Harold Rowe Holbrook Jr. was born in Cleveland, Ohio, the last of three children to Aileen (nee Davenport), a vaudeville dancer, and Harold Holbrook Sr. He and his two elder sisters were raised by their paternal grandparents in Massachusetts after his mother joined the chorus of a revue and his father went to California, abandoning their children when Holbrook was two.

He went to Culver Military Academy in Indiana, before majoring in drama at Denison University, in Granville, Ohio. His studies were interrupted by military service during the Second World War, when he joined an amateur theatre group while stationed in
St John’s, Newfoundland. 

It was here that he met his first wife, Ruby Johnston, and together they toured schools across America for five years, with Holbrook creating the earliest incarnations of his Mark Twain show en route.

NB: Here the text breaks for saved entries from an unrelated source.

Simulation summary

Q: What does r²SCAN give for CrTi3C2N2 (P3m1)?
A: The incompressibility is 269 GPa.

Q: What does r²SCAN+D4 give for C6H6N2O4Se (Cc)?
A: The minimum optical phonon frequency ω_min at the Γ point (imaginary modes negative) is 26.57 cm^-1, the mean clamped-ion dielectric constant is 2.880 and the isotropically averaged refractive index n(λ → ∞) is 1.697.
First-principles data

[PET-OMAD-S (machine-learned potential)] Zn2SnSiAs4 (I-42m), biaxially strained by +1.6% in the (001) plane: energy difference ΔE with respect to the unstrained lattice = 3.097 meV atom⁻¹, mean in-plane stress σ_∥ (positive = tensile) = 1.324 GPa
[PET-OMAD-S+D3(BJ) (machine-learned potential)] BiN2F5 (Immm), +2.4% shear strain between [010] and [100]: energy difference ΔE with respect to the unstrained lattice = 0.134 meV atom⁻¹, τ = 0.040 GPa
[SevenNet-l3i5 (machine-learned potential)] Hf4SnPbAs6 (I-42m), -0.8% biaxial strain in the (100) plane: energy difference ΔE with respect to the unstrained lattice = 1.792 meV atom⁻¹, mean in-plane stress σ_∥ (positive = tensile) = -1.805 GPa
[HSE12s] LuIr (P63/mmc), -2.4% uniaxial strain along [0001] (remark: doubtful): energy difference ΔE with respect to the unstrained lattice = 3.196 meV atom⁻¹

Calculations on TaSbCl in P3m1, trigonal (under 4 GPa pressure) with PBE+D3(BJ) yield an a-axis lattice constant of 3.109 Å, a c-axis lattice parameter of 7.208 Å, a calculated density of 9.306 g/cm³, an average nearest-neighbor distance of 2.653 Å, a minimum first-shell distance around Sb of 2.943 Å and a largest Sb–ligand distance in the first coordination shell of 3.109 Å. With MACE-MPA-0 (machine-learned potential), we obtain for the strontium hafnium titanium oxide Sr2HfTiO6 in Pmm2, orthorhombic (biaxial ε_∥ = -3%, (001) plane) a volume of 13.2 A^3/atom. Calculations on Ti3Pb intermetallic in P63/mmc, hexagonal (biaxial ε_∥ = +1.2%, (0001) plane) with DFT (PBEsol) yield a volume of 18.2 A^3/atom. Calculations on MgZn3O4 in P3m1 (-3% uniaxial strain along [0001], other dimensions held) with r2SCAN meta-GGA yield a calculated minimum vertical band gap of 1.746 eV. Measurements on MgZn3O4 (alloy, P63mc) find a band gap of 3.83 eV (film, optical absorption).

Calculated properties

Eliashberg theory (on r²SCAN's linear response, with PBEsol's spin-orbit correction) predicts that thorium iridium boride (Th2Ir6B) in No. 225 has a r2SCAN electronic specific heat coefficient γ, including any spin-orbit correction of 18.68 mJ/(mol K²), an anisotropic Eliashberg Tc (r2SCAN, with any spin-orbit correction) of 0.5 K, a λep (r2SCAN, with any SOC correction) of 0.42, a r2SCAN superconducting transition temperature from isotropic Eliashberg theory including any spin-orbit correction of 0.4 K, a defect-free London length λL calculated with r2SCAN, including the spin-orbit correction if any of 52 nm and a clean-limit coherence length (r2SCAN, with any SOC correction) of 1110 nm. r²SCAN+rVV10 predicts that zinc beryllium oxide (Zn2BeO3) in No. 36 has a density of 5.33 g/cc, a decomposition energy ΔEd (compound minus competing phases) of 17 meV per atom and a cohesive energy (E_coh) of 4.73 eV atom⁻¹. HSE06 predicts that titanium tin oxide (TiSn4O10) in No. 136 has a magnetic moment per atom of 0.00 Bohr magnetons per atom. Boltzmann equation in r²SCAN+U, with V's mass set to 146 gives gallium vanadium oxide (Ga2VO4) in No. 91 (temperature: 300, mass of: V, mass: 146.0) (remark: without scattering by spins) a b-axis κL at 300 K (r2SCAN+U, phonon BTE, one element's mass altered) of 26.85 W/m-K and a κph ∥ c (300 K, phonon BTE, r2SCAN+U, mass of one atomic species changed) of 27.22 W/m-K. r²SCAN+rVV10 predicts that a (001)-oriented Mg4RbAs2P surface in No. 123 (remark: may be polar) has a surface formation energy of 0.88 J/m2. Boltzmann equation in r²SCAN gives ZnBaOS in No. 63 a fractional contribution of intermode tunnelling to κph at T = 300 K from the phonon Boltzmann equation in r2SCAN of 4.82 %, a highest-to-lowest directional ratio of lattice thermal conductivity κl at 300 K obtained by solving the BTE with r2SCAN force constants of 1.60, a r2SCAN phonon thermal conductivity κph in the direction of poorest heat conduction at 300 K of 2.56 W/m-K, a mean ratio of phonon line width to phonon frequency at 300 K (DFT-BTE, r2SCAN) of 3.14 % and a directionally averaged lattice thermal conductivity κL at 300 K from the r2SCAN phonon BTE of 3.33 W/m-K. r²SCAN+U predicts that thallium molybdenum fluoride (Tl2MoF5) in No. 15 has a modulus of elasticity in shear of 10 GPa and a modulus of elasticity in tension of 26 GPa. Boltzmann equation in r²SCAN, with S's mass set to 127.6 gives CdCu2SiTe2S2 in No. 5 (temperature: 300, mass of: S, mass: 127.6) an average lattice thermal conductivity at 300 K (BTE, r2SCAN) with the atomic mass of one element changed of 3.38 W/m-K, a phonon thermal conductivity κph in the highest-κ direction at 300 K, from the Boltzmann equation with r2SCAN and a modified mass for one element of 3.73 W/m-K, a lowest directional κL at 300 K (r2SCAN, phonon BTE, mass of one element altered) of 2.93 W/m-K, a κL,max/κL,min at 300 K (r²SCAN, BTE, mass of one element modified) of 1.27, a direction-averaged κL at 300 K without isotope scattering (r2SCAN phonon BTE, modified atomic mass for one element) of 3.41 W/m-K and a mean phonon Γ/ω at 300 K (r2SCAN BTE, atomic mass of one species altered) of 2.09 %. r²SCAN predicts that hafnium titanium nitride (HfTi2N) in No. 12 has a formation enthalpy of -1.04 eV atom⁻¹. r²SCAN gives rubidium nickel fluoride (Rb2NiF6) in No. 225 a modulus of elasticity in shear of 10 GPa and a modulus of elasticity in tension of 27 GPa. HSE06 gives AgBC4N4 in P-43m a calculated smallest valence-to-conduction band separation at the same k-point of 6.04 eV and a calculated band gap with SOC of 5.79 eV. r²SCAN+rVV10 predicts that neodymium molybdenum telluride (NdMo6Te8) in No. 148 has an intraband plasma frequency maximised over crystal directions of 1.48 eV and a difference between the maximum and minimum plasma frequencies of 0.32 eV. Boltzmann equation in r²SCAN gives AlSiCN in No. 156 a fractional contribution of intermode tunnelling to κph at T = 300 K from the phonon Boltzmann equation in r2SCAN of 0.02 %, a highest-to-lowest directional ratio of lattice thermal conductivity κl at 300 K obtained by solving the BTE with r2SCAN force constants of 1.44, a minimum principal component of κph(300 K) from the BTE at the r²SCAN level of 231.84 W/m-K, a mean ratio of phonon line width to phonon frequency at 300 K (DFT-BTE, r2SCAN) of 0.19 % and a directionally averaged lattice contribution to the thermal conductivity at 300 K (DFT, r2SCAN) of 300.16 W/m-K. r²SCAN predicts that calcium lead selenide (Ca3PbSe4) in No. 47 has a modulus of elasticity in shear of 33 GPa and a modulus of elasticity in tension of 82 GPa. r²SCAN+U+rVV10 predicts that TiCl2F in Immm has a bulk modulus B of 33 GPa. r²SCAN+rVV10 predicts that gallium aluminum telluride (GaAl2Te3) in No. 12 has a frequency of the most intense infrared-active mode of 260 cm^-1, an IR intensity of the strongest mode of 341 km/mol per formula unit, a total IR intensity per unit volume of 5.25 km/mol per Å³, a ratio of strongest-line to total infrared intensity (I_max/I_tot) of 35 % and a frequency of the highest optical mode at q = 0 neglecting LO–TO splitting of 422 cm^-1.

Holbrook hadn’t read much of Twain before it was suggested he do a show about him, but  recognised something within his work that ultimately changed his life.

Holbrook performed Shakespeare, Moliere and contemporary American greats, including Tennessee Williams and Thornton Wilder. He became a regular on TV in The Brighter Day (1954-1959), and played the Gentleman Caller in Williams’s The Glass Menagerie on both stage and TV before moving into film in The Group. 

Others included Magnum Force (1973), Wall Street (1987) and The Firm (1993). These brought out an edge to Holbrook’s acting that simmered beyond his characters’ respectable front.

In 2011, he published a memoir, Harold: The Boy Who Became Mark Twain. The book documented a life that overcame early personal hardships to find salvation and a commanding sense of authority in every role he played.

He is survived by his three children; Victoria and David, from his first marriage to Johnston; and his daughter Eve, from his second marriage to Carol Rossen. He is also survived by two stepdaughters, Ginna and Mary, from his third marriage, to actress Dixie Carter, who pre-deceased him in 2010. Also surviving him are two grandchildren and two step-grandchildren.